The Board of Directors is composed of 13 directors (including 3 Independent Officers). Important matters concerning the Company are reported to and resolved at meetings of the Board of Directors. The Executive Committee, made up of the four representative directors, examines matters before they are submitted for resolution at meetings of the Board of Directors. It makes decisions about business execution matters by unanimous resolution.

Audit and Supervisory Committee

The newly established Audit and Supervisory Committee is composed of 3 directors (including 2 Independent officers) as Audit and Supervisory Committee members who closely monitor the execution of duties by directors and executive officers. The Audit and Supervisory Committee members attend meetings of the Executive Committee and express their opinion when necessary. In addition, their responsibilities include deciding the content of resolutions submitted to the General Meeting of Shareholders, such as the appointment or dismissal of accounting auditors, auditing consolidated financial documents in close cooperation with the accounting auditors, and preparing audit reports.

Executive Officer System

Where necessary, executive officers cooperate with outside specialists such as corporate lawyers in carrying out duties assigned to them at meetings of the Board of Directors and the Executive Committee. Executive officers provide regular progress reports at executive officer and Executive Committee meetings attended by directors and corporate auditors.

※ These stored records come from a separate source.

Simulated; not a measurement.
{"formula": "In3AlSb4", "space_group": "I-42m", "property": "dielectric response", "method": {"name": "r²SCAN perturbation theory for the field, and r²SCAN+rVV10 finite displacements for the vibrations, at 0 K", "program": "dft", "known_error": "In our tests against measurements, in r²SCAN, electronic permittivities of main-group and closed-shell compounds were typically 4% too high (65 crystals), and static ones under 20 were 4% off (85, mostly measured at room temperature)."}, "notes": ["In our tests on crystals that have gaps under 1.5 eV and no Pb or Bi, the electronic permittivity was up to 40% off.", "The indices and the reflectance, at normal incidence, hold well below the gap and above the vibrations, and the polarisability is by Clausius and Mossotti's relation. A single permittivity is a mean over directions, and the single index and the reflectance follow from the mean electronic permittivity. The principal indices are listed lowest first, and the birefringence is their spread.", "Tensors have x along a and y in the plane of a and b, and a Born tensor is that of the atom at its site's listed position, with a row for each direction of the field. An element's sites are numbered in the structure's order.", "The listed frequencies are harmonic, at Γ and transverse, with each degenerate set given once. Stability away from Γ wasn't calculated.", "The static permittivity is for a cell that keeps its shape, so it leaves out any part from a piezoelectric strain.", "The values leave out spin–orbit coupling.", "The remaining notes are on the crystal's structure and ground state.", "Without spin–orbit coupling, a narrow gap in r²SCAN+rVV10 of a compound of Sb, Te, Hg or Tl can be too wide as well as too narrow.", "With spin–orbit coupling a gap in r²SCAN+rVV10 is usually too narrow, so it needn't be nearer the real one than the gap without."], "caution": "Some of these results are doubtful; see the notes after them.", "values": {"static_permittivity": 15.2, "electronic_permittivity": 13.3, "ionic_permittivity": 1.91, "refractive_index": 3.64, "principal_refractive_indices": [3.634, 3.65, 3.65], "birefringence": 0.015, "reflectance_below_the_gap": 0.324, "electronic_polarisability_Å3_per_formula_unit": 50.9, "static_permittivity_tensor": [[15.2, 0, 0], [0, 15.2, 0], [0, 0, 15.1]], "electronic_permittivity_tensor": [[13.3, 0, 0], [0, 13.3, 0], [0, 0, 13.2]], "born_charges_e": [{"site": "In1", "mean": 2.28, "tensor": [[2.34, 0, 0], [0, 2.34, 0], [0, 0, 2.15]]}, {"site": "In2", "mean": 2.26, "tensor": [[2.23, -0.19, 0], [0.19, 2.23, 0], [0, 0, 2.34]]}, {"site": "Al", "mean": 1.8, "tensor": [[1.82, 0, 0], [0, 1.82, 0], [0, 0, 1.75]]}, {"site": "Sb", "mean": -2.15, "tensor": [[-2.15, -0.08, 0.13], [-0.08, -2.15, 0.13], [0.12, 0.12, -2.14]]}], "infrared_active_frequencies_cm-1": [43, 66, 69, 150, 165, 173, 176, 177, 295, 305], "permittivity_that_each_adds": [0.03, 0.07, 0.1, 0.15, 0.04, 0.03, 0.41, 0.7, 0.28, 0.12], "other_optical_frequencies_cm-1": [55, 134, 134, 149, 185], "highest_polar_longitudinal_frequency_cm-1": 309}, "structure": {"cell": {"a": 6.425, "c": 12.845}, "sites": [["In", "2a", 0, 0, 0], ["In", "4d", 0, 0.5, 0.25], ["Al", "2b", 0, 0, 0.5], ["Sb", "8i", 0.2395, 0.2395, 0.3792]], "relaxed_in": "r²SCAN+rVV10", "starting_structure": "a guess, made by putting other elements into another crystal's structure, and relaxing or resizing it with learned potentials"}, "ground_state": {"method": "r²SCAN+rVV10", "program": "dft", "energy_above_hull_meV_per_atom": 1, "magnetic_order": "none"}, "notes_on_the_results": {"notes": ["The least direct gap is only 0.59 eV in r²SCAN, whose gaps are usually too narrow, so the electronic permittivity and the figures that follow from it may be too large. In our tests r²SCAN's ε∞ was 7% above measurement in GaAs, but 29% in Cu₂O, whose band edge has d states.", "Of the 1.91 that the ions add to the mean permittivity, 0.70 comes from the vibration at 177 cm⁻¹ (kinetic energy 52% Sb and 48% In), 0.41 from that at 176 cm⁻¹ (52% Sb and 48% In) and 0.28 from that at 295 cm⁻¹ (86% Al and 14% Sb). The lowest vibration that adds 0.1 or more is at 69 cm⁻¹ (54% Sb and 41% In), and adds 0.10. The polar vibrations' mean frequency, weighted by what each adds and taken over inverse squares, is 148 cm⁻¹. That leaves out those under 66 cm⁻¹, which together add only 0.03.", "The lowest optical vibration's kinetic energy is 50% In and 48% Sb, and the highest one's 87% Al and 13% Sb."]}, "run_times": {"this_property": ["r²SCAN+rVV10 finite-difference Γ-point phonons with their ground state (8 atoms, 147 k-points): 58 s on 16 vCPUs (AMD EPYC).", "r²SCAN DFPT permittivity and Born charges with their ground state (8 atoms, 147 k-points, 147-point k-mesh for the density and further k-points of its own for the field's response): 44 s on 16 vCPUs (AMD EPYC).", "Together these used 27 vCPU-minutes."]}}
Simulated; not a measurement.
{"formula": "Pd3P2S8", "space_group": "P-3m1", "property": "point defect", "of": {"defect": "interstitial S"}, "method": {"name": "HSE06 supercell at one k-point, with the atoms held where r²SCAN+rVV10 left them after a search in PBEsol, and corrected for its size", "program": "VASP 6.6.1, with our DFT code for the band gap and the permittivities, and pydefect 0.10.1 for the correction", "known_error": "This sort of defect wasn't checked systematically, but donors' levels deeper than 0.1 eV were 0.3 eV from measured ones on average, and anion vacancies' 0.5 eV."}, "notes": ["Charges from +2 to −2 were calculated, in a supercell of 52 atoms whose images lie 10.0 Å apart. There, at one mean-value k-point, away from Γ, VASP relaxed 17 defect structures with PBEsol, and then, with r²SCAN+rVV10, the best at each charge that the defect held. A relaxation stops, often at its first step in the second functional, once it is predicted to gain under 4 meV more in the first or 8 meV in the second, and that gain is counted. One that runs out of steps may have up to 50 meV left. The size correction (after Kumagai and Oba) uses a static permittivity of 6.9 to 8.1 by axis.", "Each charge's spin was chosen in PBEsol, at a k-point that splits degenerate levels, so a higher one may be the true one. Only its likeliest places were calculated, so a lower one may have been missed. Only the nearest neighbours are listed, so longer bonds may be left out.", "In such a compound of Pd, HSE06's gap may be too wide as well as too narrow, and the levels' depths err with it.", "The remaining notes are on the crystal's structure and ground state.", "The gap in r²SCAN+rVV10 is typically 20 to 30% too narrow, by our tests."], "caution": "Some of these results are doubtful; see the notes after them.", "structure": {"cell": {"a": 6.882, "c": 7.242}, "sites": [["Pd", "3e", 0.5, 0, 0], ["P", "2d", "1/3", "2/3", 0.3333], ["S", "2d", "1/3", "2/3", 0.5972], ["S", "6i", 0.1794, 0.8206, 0.1872]], "relaxed_in": "r²SCAN+rVV10", "starting_structure": "a measured one from the Crystallography Open Database"}, "values": {"host_band_gap_eV": 2.6, "stable_charges": [2, 1, 0, -1], "transition_levels": [{"charges": "+2/+1", "above_valence_band_eV": 0.08, "below_conduction_band_eV": 2.51}, {"charges": "+1/0", "above_valence_band_eV": 0.51, "below_conduction_band_eV": 2.08}, {"charges": "0/-1", "above_valence_band_eV": 2.4, "below_conduction_band_eV": 0.2}]}, "ground_state": {"method": "r²SCAN+rVV10", "program": "our DFT code", "energy_above_hull_meV_per_atom": 0, "magnetic_order": "none"}, "notes_on_the_results": {"notes": ["VASP then ran HSE06 on five of the defect's structures and on the perfect cell, with the atoms held. Those are the states that were stable in r²SCAN or might become so, and the hybrid hasn't tested any other charge. The valence-band top is the perfect cell's highest level, moved by r²SCAN's step from its k-point to the true top, and the gap of 2.6 eV is HSE06's by our DFT code.", "As the Fermi level rises through the gap, the defect's charge goes from +2 to +1, then 0, then −1. (+2/+1) lies 0.08 eV above the valence-band top and 2.51 eV below the conduction-band bottom. (+1/0) lies 0.51 eV above the valence-band top and 2.08 eV below the conduction-band bottom. (0/−1) lies 2.40 eV above the valence-band top and 0.20 eV below the conduction-band bottom.", "Counting from the valence-band top, the study from r²SCAN+rVV10's energies, in the same gap, has (+2/+1) at 0.45 eV; (+1/0) at 0.70 eV; (0/−1) at 2.07 eV.", "At a charge of −1, with one unpaired electron and 69% of the atoms' spin on two Pd, it has 1 S at 1.95 Å. At a charge of 0, it has 1 P at 2.12 Å and 1 S at 2.13 Å, and one S atom has moved 0.9 Å away from it. At a charge of +1, with one unpaired electron and 45% of the atoms' spin on one S, it has 1 S at 1.98 Å, and one S atom has moved 0.9 Å away from it. At a charge of +2, it has 1 S at 1.98 Å, and one S atom has moved 0.8 Å away from it.", "That near the valence-band top, and at so high a charge, (+2/+1) may not lie in the gap at all, given the error of the correction for the cell's size. Not every starting structure settled in the search for a distortion that traps a hole at a charge of −2, so a lower state at a charge of −1 may have been missed."]}, "run_times": {"this_property": ["Our DFT code, r²SCAN single point, 2 runs (13 atoms): 10 s (48 k-points) and 12 s (144 k-points) on 4 vCPUs (AMD EPYC).", "Our DFT code, r²SCAN single point with band energies, 3 runs (13 atoms): from 9 s (48 k-points, bands at 19 k-points) to 13 s (48 k-points, bands at 40 k-points) on 4 vCPUs (AMD EPYC), summing to 33 s.", "Our DFT code, HSE06 single point (13 atoms, 48 k-points): 34 s on 16 vCPUs (AMD EPYC).", "Our DFT code, r²SCAN DFPT Γ-point phonons, permittivity and Born charges with their ground state (13 atoms, 4×4×4 k-mesh, further k-points of its own for the field's response): 40 s on 16 vCPUs (AMD EPYC).", "pydefect, finite-size charge corrections, 26 runs: 2 to 3 s each on 4 vCPUs, summing to 60 s.", "Its runs, timed or not, include those on the perfect crystal, and the semilocal search for the defect's structures."]}}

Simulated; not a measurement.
{"formula": "RbNa2BO3", "space_group": "Pmmn", "property": "Seebeck coefficient against doping and temperature", "of": {"carriers": "electrons"}, "method": {"name": "Boltzmann equation at a constant relaxation time, on HSE06's bands with spin–orbit coupling, as our own script fitted them to its levels and r²SCAN's", "program": "The DFT code and BoltzTraP2 26.3.1", "known_error": "In our only tests with gaps over 1 eV in r²SCAN, on three oxides and TiCoSb, whose gaps reach 2.2 eV, it fell short of all 14 measured coefficients, typically by a third."}, "notes": ["BoltzTraP2 interpolated the bands from 146 k-points that symmetry leaves distinct, and misses further points near the edges by about 1 meV.", "Each mass is that of one parabolic band with as many electrons and the same conductivity or Seebeck coefficient.", "The values without an axis are for grains of all orientations side by side.", "While one sign of carrier conducts, the coefficient depends on how the relaxation time changes with energy, and not on its length. The second set of values has scattering in proportion to the density of states, which in doped crystals missed measurements by more, nearly always falling short, and sometimes had the wrong sign.", "The highest power factor is sought among the dopings of 10¹⁷ to 10²¹ per cm³ that give the coefficient the carriers' own sign, and leave the Fermi level within 0.5 eV of the gap.", "Doping only moves the Fermi level in the static crystal's bands, which is crude at 10²¹ per cm³. Phonon drag and polarons are left out, and whether the crystal can be so doped or so heated isn't calculated.", "The remaining notes are on the crystal's structure and ground state.", "The gap in r²SCAN is typically 20 to 30% too narrow, by our tests."], "caution": "Some of these results are doubtful; see the notes after them.", "values": {"net_doping_per_cm3": [1e+18, 1e+19, 1e+20, 1e+21], "seebeck_coefficient_microvolt_per_K": {"300 K": [-395, -205, -64, null], "600 K": [-485, -290, -118, null], "900 K": [-539, -342, -159, null]}, "seebeck_coefficient_with_scattering_by_density_of_states_microvolt_per_K": {"300 K": [-346, -163, -42, null], "600 K": [-437, -244, -83, null], "900 K": [-489, -294, -118, null]}, "seebeck_coefficient_by_axis_microvolt_per_K": {"a": {"300 K": [-395, -204, -64, null], "600 K": [-484, -289, -117, null], "900 K": [-537, -341, -158, null]}, "b": {"300 K": [-395, -206, -65, null], "600 K": [-486, -291, -119, null], "900 K": [-540, -343, -160, null]}, "c": {"300 K": [-395, -205, -64, null], "600 K": [-485, -290, -118, null], "900 K": [-538, -341, -159, null]}}, "conductivity_over_relaxation_time_1e18_per_ohm_m_s": {"300 K": [0.061, 0.6, 5.8, null], "600 K": [0.059, 0.59, 5.7, null], "900 K": [0.058, 0.58, 5.6, null]}, "conductivity_over_relaxation_time_by_axis_1e18_per_ohm_m_s": {"a": {"300 K": [0.051, 0.51, 4.9, null], "600 K": [0.05, 0.5, 4.8, null], "900 K": [0.048, 0.48, 4.7, null]}, "b": {"300 K": [0.076, 0.75, 7.3, null], "600 K": [0.074, 0.74, 7.3, null], "900 K": [0.073, 0.73, 7.2, null]}, "c": {"300 K": [0.055, 0.55, 5.3, null], "600 K": [0.054, 0.54, 5.2, null], "900 K": [0.052, 0.52, 5.1, null]}}, "fermi_level_above_the_conduction_band_bottom_eV": {"300 K": [-0.05, 0.02, 0.16, null], "600 K": [-0.16, -0.04, 0.15, null], "900 K": [-0.29, -0.11, 0.12, null]}, "conductivity_mass_in_electron_masses": {"300 K": [0.47, 0.47, 0.48, null], "600 K": [0.48, 0.48, 0.49, null], "900 K": [0.49, 0.49, 0.5, null]}, "seebeck_mass_in_electron_masses": {"300 K": [0.46, 0.47, 0.47, null], "600 K": [0.47, 0.47, 0.48, null], "900 K": [0.47, 0.47, 0.48, null]}, "highest_power_factor_over_relaxation_time_1e10_W_per_m_K2_s": {"300 K": 2.9, "600 K": 8.1, "900 K": 15}, "doping_at_that_power_factor_per_cm3": {"300 K": 3e+19, "600 K": 8e+19, "900 K": 1e+20}, "seebeck_coefficient_at_that_power_factor_microvolt_per_K": {"300 K": -128, "600 K": -132, "900 K": -136}, "gap_of_these_bands_eV": 4.85}, "structure": {"origin_choice": 2, "cell": {"a": 5.668, "b": 6.084, "c": 5.526}, "sites": [["Rb", "2a", 0.25, 0.25, 0.1104], ["Na", "4e", 0.25, 0.5187, 0.6343], ["B", "2b", 0.25, 0.75, 0.2133], ["O", "2b", 0.25, 0.75, 0.9639], ["O", "4f", 0.5398, 0.25, 0.655]], "relaxed_in": "r²SCAN", "starting_structure": "a measured one from the Crystallography Open Database"}, "ground_state": {"method": "r²SCAN", "program": "dft", "energy_above_hull_meV_per_atom": 0, "magnetic_order": "none"}, "notes_on_the_results": {"notes": ["The bands are r²SCAN's, corrected by a fit to HSE06's own levels at 39 k-points. Near the edges the fit misses a point that is left out of it by about 1 meV, on average.", "The bands have a gap of 4.85 eV, against a gap of 3.84 eV in r²SCAN with spin–orbit coupling.", "Within 0.3 eV of their bottom, the conduction bands have minima at Γ (one valley).", "A null Seebeck coefficient at one doping is where the Fermi level would lie over 0.5 eV beyond the gap, which wasn't calculated."]}, "run_times": {"this_property": ["r²SCAN+SOC single point with band energies, 4 runs (14 atoms, 54 k-points): from 5 s (bands at 8 k-points) to 21 s (bands at 110 k-points) on 16 vCPUs, summing to 47 s.", "Gaussian-process model of a hybrid's correction to the bands, 3 runs: 1 s each on 4 vCPUs (AMD EPYC), summing to 3 s.", "HSE06+SOC single point with band energies, 2 runs (14 atoms, 3×3×3 k-mesh, light settings): 44 s (bands at 18 k-points) and 55 s (bands at 13 k-points) on 16 vCPUs.", "BoltzTraP2, band interpolation and Boltzmann transport (14 atoms, 7 bands, 146 irreducible k-points): 4 s on 4 vCPUs (AMD EPYC).", "BoltzTraP2, band interpolation and search for valleys (14 atoms, 7 bands, 146 irreducible k-points): 2 s on 4 vCPUs (AMD EPYC).", "Together these used 40 vCPU-minutes."]}}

Reinforcing Internal Controls

The Chiyoda Group constantly conducts self-assessments of existing internal control functions and reinforces internal control systems. In addition, the Group has established the Internal Audit Unit as an autonomous unit to perform evaluations. Chiyoda has a system in place for auditing the development and operation of a suitable overall internal control framework and constituent components, and for submitting reports to the Executive Committee.